WORK ITEM – Once the line with "UGe2 & Cmmm" is found in the entries below, print it and each following line exactly, stopping after the line with "21.20 Å³/atom (diffraction) \\"; print nothing else.
[RECORDS Boundary: Start]
crystal & space group & system & method & remark & volume per atom [A^3/atom] & observed \\
\hline
Nb$_{2}$WRe$_{5}$ & Imm2 & - & DFT-PBEsol & - & 15.4 & - \\
UGe2 & Cmmm & +3% biaxial strain in the (100) plane & DFT-PBEsol & - & 19.8 & - \\
AsCl$_{5}$ & C2/m & at 1.5 GPa & rev-vdW-DF2 & - & 24.2 & - \\
α-N & Pa$\bar{3}$ & at 8 GPa & r2SCAN+D3(BJ) & - & 12.9 & - \\
AuGe$_{4}$GaSb$_{4}$ & P2 & at 3 GPa & DFT-PBEsol & - & 21.6 & - \\
C$_{3}$H$_{6}$CrN$_{2}$O$_{6}$ & P2$_{1}$/m & -0.75% biaxial strain in the (001) plane & r2SCAN+rVV10 & - & 9.8 & - \\
Ba$_{2}$H$_{3}$Br & P$\bar{3}$m1 & - & DFT-PBEsol & - & 20.9 & volume 21.56 Å³/atom (diffraction) \\
SrRh$_{2}$Se$_{6}$ & P$\bar{3}$1m & - & WC & - & 23.7 & - \\
Y$_{2}$MnZrS$_{6}$ & R3 & -0.8% biaxial strain in the (10-10) plane & DFT (r2SCAN) & - & 22.8 & - \\
In$_{2}$Al$_{5}$As$_{4}$Sb$_{3}$ & R3m & - & PET-OMat-S (machine-learned potential) & - & 27.9 & - \\
1T-PdSe$_{2}$ & - & +1% uniaxial strain along [1-100] & DFT (r2SCAN) & - & 20.5 & unstrained PdSe2 (Pbca): volume 21.20 Å³/atom (diffraction) \\
V$_{5}$S$_{8}$ & C2/m & +1.5% biaxial strain in the (100) plane & MACE-MPA-0 (machine-learned potential) & - & 16.8 & - \\
TaNiPt & C2/m & - & CHGNet 0.3.0 (machine-learned potential) & - & 14.8 & - \\
Ga$_{4}$As$_{3}$Bi & Amm2 & Imm2 order & DFT (r2SCAN) & - & 24.9 & - \\
Fe3Cu4 & R3 & - & EAM (force field) & - & 11.9 & - \\
Ni$_{3}$GeTe$_{2}$ & P6$_{3}$/mmc & - & BEEF-vdW & - & 19.3 & - \\
Hf5Al2C3 & R-3m & - & MACE-MPA-0 (machine-learned potential) & - & 15.8 & - \\
stannite Cu2HgSnSe4 & I-42m & +1.2% biaxial strain in the (001) plane & PET-OMAD-S (machine-learned potential) & - & 24.3 & unstrained Cu2HgSnSe4 (I-42m): volume 24.25 Å³/atom (diffraction) \\
PdAgZnAl & P$\bar{4}$3m & - & MACE-MPA-0 (machine-learned potential) & - & 15.3 & - \\
V8Ru3Pd & P4/mmm & - & DFT (r2SCAN) & doubtful & 13.5 & - \\
YRu2GeC & Cmcm & - & PET-OMat-S (machine-learned potential) & - & 15.8 & - \\
TiOsFeAl & F$\bar{4}$3m & +1.2% biaxial strain in the (001) plane & DFT (r2SCAN) & - & 13.5 & - \\
MgTiRh$_{4}$Zn$_{2}$ & P4/mmm & - & DFT (LDA) & - & 13.4 & - \\
Na$_{2}$SiMoN$_{4}$ & I$\bar{4}$ & - & r2SCAN-L & - & 13.4 & - \\
V$_{3}$PtN & Pm$\bar{3}$m & - & BEEF-vdW & - & 12.2 & - \\
BaSrIrMg & R3m & +1.2% biaxial strain in the (0001) plane & MACE-MPA-0 (machine-learned potential) & - & 37.3 & - \\
NbPt4Se8Te2 & P3m1 & - & HSE06+D3(BJ) & doubtful: it relaxed to a cell whose proportions differ from the given one's by over 8% & 20.4 & - \\
C$_{3}$H$_{5}$F$_{5}$NNb & Pna2$_{1}$ & - & rVV10 & - & 12.8 & - \\
CoNi & Pmma & at 5 GPa & DFT (r2SCAN) & - & 10.4 & - \\
BaBi$_{2}$ & P2$_{1}$/m & - & BLYP & - & 42.5 & - \\
Mn$_{5}$Rh & Cmmm & - & DFT-PBEsol & - & 11.4 & - \\
Mn5Ga2Sn & I-4m2 & - & PET-OMat-S (machine-learned potential) & not the ground state & 13.8 & - \\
[RECORDS Boundary: End]
THE ANSWER –
UGe2 & Cmmm & +3% biaxial strain in the (100) plane & DFT-PBEsol & - & 19.8 & - \\
AsCl$_{5}$ & C2/m & at 1.5 GPa & rev-vdW-DF2 & - & 24.2 & - \\
α-N & Pa$\bar{3}$ & at 8 GPa & r2SCAN+D3(BJ) & - & 12.9 & - \\
AuGe$_{4}$GaSb$_{4}$ & P2 & at 3 GPa & DFT-PBEsol & - & 21.6 & - \\
C$_{3}$H$_{6}$CrN$_{2}$O$_{6}$ & P2$_{1}$/m & -0.75% biaxial strain in the (001) plane & r2SCAN+rVV10 & - & 9.8 & - \\
Ba$_{2}$H$_{3}$Br & P$\bar{3}$m1 & - & DFT-PBEsol & - & 20.9 & volume 21.56 Å³/atom (diffraction) \\
SrRh$_{2}$Se$_{6}$ & P$\bar{3}$1m & - & WC & - & 23.7 & - \\
Y$_{2}$MnZrS$_{6}$ & R3 & -0.8% biaxial strain in the (10-10) plane & DFT (r2SCAN) & - & 22.8 & - \\
In$_{2}$Al$_{5}$As$_{4}$Sb$_{3}$ & R3m & - & PET-OMat-S (machine-learned potential) & - & 27.9 & - \\
1T-PdSe$_{2}$ & - & +1% uniaxial strain along [1-100] & DFT (r2SCAN) & - & 20.5 & unstrained PdSe2 (Pbca): volume 21.20 Å³/atom (diffraction) \\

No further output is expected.